Pity the Poor Exurbians
Suffer, bitches.
People who choose to live in sprawling “exurbs” are suffering in their cars—such long commutes, you see, can get to you after a while.
…life here is framed by hours spent in the car.It is a defining force, a frustrating, physical manifestation of the community’s stage of development, shaping how people structure their days, engage in civic activities, interact with their families and inhabit their neighborhoods. Ask residents why they moved here, and they tend to give the same answers: more house for the money, better schools, a lifestyle relentlessly focused on the family.
Ask them what the trade-off is, and most often they mention the traffic.
Chris Gray, 34, moved to Frisco with her husband eight years ago, eager for a bigger house in an affordable, family-oriented community. Ms. Gray quit her job as a financial consultant for Electronic Data Systems in Plano, the previous exurban boomtown just to Frisco’s south, and decided to become a stay-at-home mother for her two daughters. But her husband, who works near downtown Dallas, has paid the price.
“I can’t count on him being home before 7 o’clock,” she said. “Even if he leaves the office at 5:30, he’s not here until 7. This morning, he left at 5:30 and it took him 35 minutes. But if it’s raining outside, he can count on a two-hour drive.”

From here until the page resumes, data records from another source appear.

Computed values

crystal & case & method & remark & ΔBE(C 1s) vs. C bonded to 2 H, C and Al in AlEt3(g) [eV] & initial-state part of the C 1s shift (relative to C bonded to 2 H, C and Al in gaseous AlEt3) [eV] & final-state (screening) part of the C 1s shift (relative to C bonded to 2 H, C and Al in gaseous AlEt3) [eV] \\
\hline
SiO$_{2}$ (amorphous, 4.1 surface OH per nm²) & C atom (in C2H5; bonded to 2 H and C, and to Si of the surface) of reacted AlEt3 (split into C4H10Al (on O) and C2H5 (on Si)), coverage = 0.69/nm2 & r2SCAN ΔSCF on r2SCAN+rVV10 geometries & not checked against measurements; one small patch, and a learned potential made the glass; the surface is metastable, as it has a lower form; other products may be lower & 0.62 & 1.55 & -0.93 \\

{"compound": "P42/nmc ZrO2(100) on F-43m BP(110)", "method": "r2SCAN+rVV10", "work of separation [J/m²]": 1.32, "shortest distance across [Å]": 1.39, "interface dipole [eV]": -1.64}
{"compound": "copper gallium sulfide (101) covered by calcium orthogermanate (010)", "method": "r2SCAN+rVV10 with HSE06 band edges", "valence offset (film less substrate) [eV]": -3.12, "conduction offset (film less substrate) [eV]": 0.145}
{"compound": "trimolybdenum silicide (111)/red lead (110) interface", "method": "r2SCAN+rVV10", "remark": "this method failed a lab check: work of separation", "work of separation [J/m²]": 3.18}
{"compound": "Ga0.8125Al0.1875Sb/InSb0.1875As0.8125 heterojunction on InAs(001)", "method": "HSE06 + SOC", "electron barrier from the first layer into the second [eV]": -0.994, "hole barrier from the first layer into the second [eV]": 0.295, "computed first layer's gap [eV]": 0.810, "computed second layer's gap [eV]": 0.112}
{"compound": "lithium (100)/dinickel silicide (001) interface", "method": "r2SCAN+rVV10", "work of separation [J/m²]": 2.60, "shortest distance across [Å]": 2.36, "contact potential [eV]": -1.71}
{"compound": "hexagonal molybdenum ditelluride (0001) covered by indium monoselenide (0001) (P-6m2)", "method": "r2SCAN+rVV10 with HSE06 band edges", "valence offset (film less substrate) [eV]": -0.455, "conduction offset (film less substrate) [eV]": -0.562}
{"compound": "scandium aluminate (001) covered by strontium pyroborate (101)", "method": "r2SCAN+rVV10 with HSE06 band edges", "valence offset (film less substrate) [eV]": -0.602, "conduction offset (film less substrate) [eV]": -0.970}
{"compound": "orthorhombic bismuth vanadate (001) covered by BaAgSb (10-12)", "method": "r2SCAN+rVV10 with HSE06 band edges", "valence offset (film less substrate) [eV]": 3.71, "conduction offset (film less substrate) [eV]": 0.514}
{"compound": "aluminum antimonide/Al0.125In0.875As heterojunction on AlSb(001)", "method": "HSE06 + SOC", "electron barrier from the first layer into the second [eV]": -1.32, "hole barrier from the first layer into the second [eV]": 0.129, "computed first layer's gap [eV]": 1.54, "computed second layer's gap [eV]": 0.349}
{"compound": "zinc cyanamide (110) covered by CaZn2As2 (10-11)", "method": "r2SCAN+rVV10 with HSE06 band edges", "valence offset (film less substrate) [eV]": 2.88, "conduction offset (film less substrate) [eV]": -0.827}
{"compound": "hafnium tritelluride (001)/calcium hydride (011) interface", "method": "r2SCAN+rVV10 with HSE06 band edges", "remark": "this method failed a lab check: a barrier's change between two metals on one substrate", "electron barrier [eV]": 3.48, "hole barrier [eV]": 0.651}
{"compound": "gallium arsenide/In0.5625Al0.4375As0.5P0.5 heterojunction on GaAs(001)", "method": "HSE06 + SOC", "electron barrier from the first layer into the second [eV]": 0.239, "hole barrier from the first layer into the second [eV]": 0.330, "computed first layer's gap [eV]": 1.30, "computed second layer's gap [eV]": 1.87}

Calculated properties

amorphous InGaZnO4 of low density (4.75 g/cm³), nearest metal to an H on metal at an O vacancy holding one H (charge -1; with two electrons trapped on metals) / r2SCAN ΔSCF (remark: not checked against measurements; a learned potential made the glass; without the cell's charged background, about 0.2 eV higher per unit of positive charge; most sites may ionize in a larger cell; some sites include a lasting rearrangement of the glass; most sites are probably less stable than at charge +1) / Ga 2p XPS binding-energy shift from the element's average in the defect-free film (mean over 16 Ga-occupied sites) -0.12 eV / lowest Ga 2p binding energy shift among 16 Ga sites with respect to the Ga average in the defect-free film -0.57 eV / maximum ΔEB(Ga 2p) over 16 Ga-occupied sites, referenced to the mean for Ga in the defect-free film 0.61 eV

We ran r2SCANh on Ag8Cu7InAl16S32 [Cm] and found that its computed Eg is 1.80 eV.
We ran r2SCANh on NbBO4 [I41/amd] and found that its magnetic moment is 0.00 μ_B/atom.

Let me look inside my heart and see if it’s breaking for the Gray family…
Nope.
You can have a family-focused life in the big city, Mrs. Gray—tons of people do it. And a family of four can live comfortably in an apartment in the city. It all depends on what you value. Do you value your time? Or do you just want “more house for the money”? If it’s all about having a “great room” and two spare bedrooms and a media room and a mud room then, by all means, go live in some soulless exurbian shithole. But don’t bitch about the traffic—all those other people clogging the roads made the same idiotic choice you did. You have no one to blame but each other for a lifestyle dominated by cars and for your husband’s two-hour commute.
Dan, not to disagree with your sentiment about this whiny exurbanite, do you know how expensive a condo in NYC is? How much more expensive it is than buying a house far, far away from the city? Living way the hell far from the city could be as much a matter of cost prohibition as it is petty personal tastes.
One of the consequences of building a dense urban paradise is that it drives housing costs through the damn roof due to demand and location. It's a factor conveniently ignored in the urban/suburban debate.